- What you are asked to do -
List every group of people that the project description below names as someone who searches video collections.

Segment Start: Passage to read

Group 02 · Capstone · Spring 2026

Multimodal Video Indexing — natural-language search across the archive.

A search interface that lets analysts and archivists query video collections in plain language — "the moment the speaker walks off-stage," "every shot with two people and a whiteboard" — by indexing each scene with joint vision-and-language embeddings, not just human-typed metadata.

Domain Search · multimedia

Stack CLIP / SigLIPWhisper transcriptsFAISS indexReact playerFastAPI

Demoed · Spring 2026

IWhat we built

What problem this solves.

Most video archives are searchable only as well as someone bothered to tag them. The metadata is shallow, frequently wrong, and almost never describes what is actually inside the frame. Researchers, journalists, and instructors who need to find a specific moment end up scrubbing timelines by hand — a workflow that does not survive contact with a collection longer than a few hours.

Segment End: Passage to read
Segment Start: Listed records

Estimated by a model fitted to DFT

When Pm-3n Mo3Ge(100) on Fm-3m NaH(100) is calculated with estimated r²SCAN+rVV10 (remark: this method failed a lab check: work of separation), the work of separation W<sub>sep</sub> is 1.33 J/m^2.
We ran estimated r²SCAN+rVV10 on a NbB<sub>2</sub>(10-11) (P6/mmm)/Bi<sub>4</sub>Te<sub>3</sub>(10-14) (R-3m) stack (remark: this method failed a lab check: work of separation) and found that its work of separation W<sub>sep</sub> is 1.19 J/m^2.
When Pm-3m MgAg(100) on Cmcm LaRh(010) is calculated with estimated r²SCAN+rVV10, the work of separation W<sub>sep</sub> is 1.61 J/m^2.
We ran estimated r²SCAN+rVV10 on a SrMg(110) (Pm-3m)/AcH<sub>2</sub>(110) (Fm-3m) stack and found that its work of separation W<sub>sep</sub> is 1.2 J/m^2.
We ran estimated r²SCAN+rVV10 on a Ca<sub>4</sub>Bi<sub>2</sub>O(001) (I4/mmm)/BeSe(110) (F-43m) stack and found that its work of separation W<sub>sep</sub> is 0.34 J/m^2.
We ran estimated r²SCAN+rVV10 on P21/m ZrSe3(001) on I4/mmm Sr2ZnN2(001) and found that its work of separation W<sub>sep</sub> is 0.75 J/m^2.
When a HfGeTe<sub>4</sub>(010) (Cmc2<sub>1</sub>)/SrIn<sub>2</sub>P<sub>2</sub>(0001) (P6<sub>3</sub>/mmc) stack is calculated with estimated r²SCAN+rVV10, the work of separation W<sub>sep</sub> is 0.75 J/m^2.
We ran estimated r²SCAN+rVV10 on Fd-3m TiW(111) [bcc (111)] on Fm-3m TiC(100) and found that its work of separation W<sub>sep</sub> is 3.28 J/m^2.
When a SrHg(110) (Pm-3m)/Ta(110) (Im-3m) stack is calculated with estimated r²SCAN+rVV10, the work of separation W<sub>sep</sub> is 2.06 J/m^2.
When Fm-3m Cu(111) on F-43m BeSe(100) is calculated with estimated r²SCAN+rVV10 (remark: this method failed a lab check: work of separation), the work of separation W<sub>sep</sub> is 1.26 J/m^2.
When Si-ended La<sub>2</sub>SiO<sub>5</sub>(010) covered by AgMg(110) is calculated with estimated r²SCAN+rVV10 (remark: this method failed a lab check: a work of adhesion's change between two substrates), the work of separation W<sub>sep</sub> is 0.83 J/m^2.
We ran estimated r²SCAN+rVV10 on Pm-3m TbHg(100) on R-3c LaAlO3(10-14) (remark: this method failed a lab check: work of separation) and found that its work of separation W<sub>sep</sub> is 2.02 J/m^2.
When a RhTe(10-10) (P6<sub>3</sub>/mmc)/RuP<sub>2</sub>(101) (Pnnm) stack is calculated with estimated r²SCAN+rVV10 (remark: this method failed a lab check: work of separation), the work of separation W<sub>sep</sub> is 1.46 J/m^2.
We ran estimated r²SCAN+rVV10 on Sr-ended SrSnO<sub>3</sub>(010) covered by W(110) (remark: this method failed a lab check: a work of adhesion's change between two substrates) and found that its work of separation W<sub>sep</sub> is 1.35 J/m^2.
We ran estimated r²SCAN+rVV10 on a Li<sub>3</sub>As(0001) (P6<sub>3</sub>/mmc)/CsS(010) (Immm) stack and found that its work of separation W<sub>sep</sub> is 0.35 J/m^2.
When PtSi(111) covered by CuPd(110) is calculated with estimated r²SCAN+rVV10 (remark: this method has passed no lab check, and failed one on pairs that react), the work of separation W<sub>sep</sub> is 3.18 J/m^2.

Segment End: Listed records

- Response box -
Analysts, archivists, researchers, journalists, and instructors.